Task –
Retype, exactly and only, each line from the one containing "According to PBEsol, a (001)-oriented" to the end of the records below.

Records drawn from a dataset
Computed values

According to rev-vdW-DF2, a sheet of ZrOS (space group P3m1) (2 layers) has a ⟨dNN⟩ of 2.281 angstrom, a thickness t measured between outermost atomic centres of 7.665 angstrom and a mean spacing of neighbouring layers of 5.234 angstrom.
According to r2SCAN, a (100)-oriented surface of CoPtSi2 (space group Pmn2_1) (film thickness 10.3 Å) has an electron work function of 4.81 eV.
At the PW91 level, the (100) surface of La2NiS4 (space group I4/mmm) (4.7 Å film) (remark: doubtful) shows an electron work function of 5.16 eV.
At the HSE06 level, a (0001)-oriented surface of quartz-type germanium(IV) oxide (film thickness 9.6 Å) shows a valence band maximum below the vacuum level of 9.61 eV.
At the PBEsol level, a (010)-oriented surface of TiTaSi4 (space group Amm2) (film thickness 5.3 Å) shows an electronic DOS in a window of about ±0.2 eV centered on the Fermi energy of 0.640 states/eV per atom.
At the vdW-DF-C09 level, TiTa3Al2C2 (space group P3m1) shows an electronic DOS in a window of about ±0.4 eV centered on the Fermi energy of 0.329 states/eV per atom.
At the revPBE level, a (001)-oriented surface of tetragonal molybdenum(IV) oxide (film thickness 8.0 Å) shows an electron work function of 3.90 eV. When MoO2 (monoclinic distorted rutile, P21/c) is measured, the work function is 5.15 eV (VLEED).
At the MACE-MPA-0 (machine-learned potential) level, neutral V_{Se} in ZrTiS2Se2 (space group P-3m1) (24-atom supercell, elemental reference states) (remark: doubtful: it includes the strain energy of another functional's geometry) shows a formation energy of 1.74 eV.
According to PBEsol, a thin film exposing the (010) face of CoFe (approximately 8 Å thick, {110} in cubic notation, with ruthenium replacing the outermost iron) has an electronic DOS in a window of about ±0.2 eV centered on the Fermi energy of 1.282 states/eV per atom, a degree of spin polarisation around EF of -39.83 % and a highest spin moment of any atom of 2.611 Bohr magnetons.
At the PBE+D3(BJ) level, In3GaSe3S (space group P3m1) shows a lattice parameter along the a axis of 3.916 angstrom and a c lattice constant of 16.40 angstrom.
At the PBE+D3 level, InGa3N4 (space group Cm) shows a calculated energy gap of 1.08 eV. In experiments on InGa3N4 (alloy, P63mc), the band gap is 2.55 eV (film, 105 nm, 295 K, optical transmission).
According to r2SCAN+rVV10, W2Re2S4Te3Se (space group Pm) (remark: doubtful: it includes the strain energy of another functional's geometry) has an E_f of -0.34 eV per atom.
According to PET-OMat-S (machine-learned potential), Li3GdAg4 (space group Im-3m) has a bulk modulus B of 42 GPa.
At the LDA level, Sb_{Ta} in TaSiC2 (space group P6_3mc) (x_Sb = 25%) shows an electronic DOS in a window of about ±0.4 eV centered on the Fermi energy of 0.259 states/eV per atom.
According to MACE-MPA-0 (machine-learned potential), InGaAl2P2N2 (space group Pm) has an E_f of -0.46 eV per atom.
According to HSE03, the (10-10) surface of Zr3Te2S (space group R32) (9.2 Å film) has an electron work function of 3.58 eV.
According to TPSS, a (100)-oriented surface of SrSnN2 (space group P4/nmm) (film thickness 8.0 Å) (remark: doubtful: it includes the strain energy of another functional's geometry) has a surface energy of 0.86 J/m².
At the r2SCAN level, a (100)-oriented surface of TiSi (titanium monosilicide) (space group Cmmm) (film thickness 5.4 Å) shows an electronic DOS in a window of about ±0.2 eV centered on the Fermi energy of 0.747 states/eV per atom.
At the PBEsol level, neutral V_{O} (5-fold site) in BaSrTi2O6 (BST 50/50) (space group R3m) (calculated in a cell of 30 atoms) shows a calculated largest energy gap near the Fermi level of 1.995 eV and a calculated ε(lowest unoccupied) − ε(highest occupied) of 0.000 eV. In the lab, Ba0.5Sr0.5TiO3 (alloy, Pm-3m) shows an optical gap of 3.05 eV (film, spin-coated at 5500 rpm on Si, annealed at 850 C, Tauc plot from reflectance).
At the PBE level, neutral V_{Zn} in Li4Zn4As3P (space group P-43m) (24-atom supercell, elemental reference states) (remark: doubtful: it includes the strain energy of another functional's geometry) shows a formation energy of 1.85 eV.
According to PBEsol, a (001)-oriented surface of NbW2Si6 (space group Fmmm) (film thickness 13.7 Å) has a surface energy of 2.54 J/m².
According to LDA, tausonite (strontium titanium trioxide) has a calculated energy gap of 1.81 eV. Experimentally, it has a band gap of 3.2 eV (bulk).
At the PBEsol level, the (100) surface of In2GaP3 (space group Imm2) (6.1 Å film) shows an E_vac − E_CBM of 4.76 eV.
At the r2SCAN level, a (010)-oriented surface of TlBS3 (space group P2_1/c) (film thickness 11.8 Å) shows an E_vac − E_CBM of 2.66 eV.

Exercise output –
According to PBEsol, a (001)-oriented surface of NbW2Si6 (space group Fmmm) (film thickness 13.7 Å) has a surface energy of 2.54 J/m².
According to LDA, tausonite (strontium titanium trioxide) has a calculated energy gap of 1.81 eV. Experimentally, it has a band gap of 3.2 eV (bulk).
At the PBEsol level, the (100) surface of In2GaP3 (space group Imm2) (6.1 Å film) shows an E_vac − E_CBM of 4.76 eV.
At the r2SCAN level, a (010)-oriented surface of TlBS3 (space group P2_1/c) (film thickness 11.8 Å) shows an E_vac − E_CBM of 2.66 eV.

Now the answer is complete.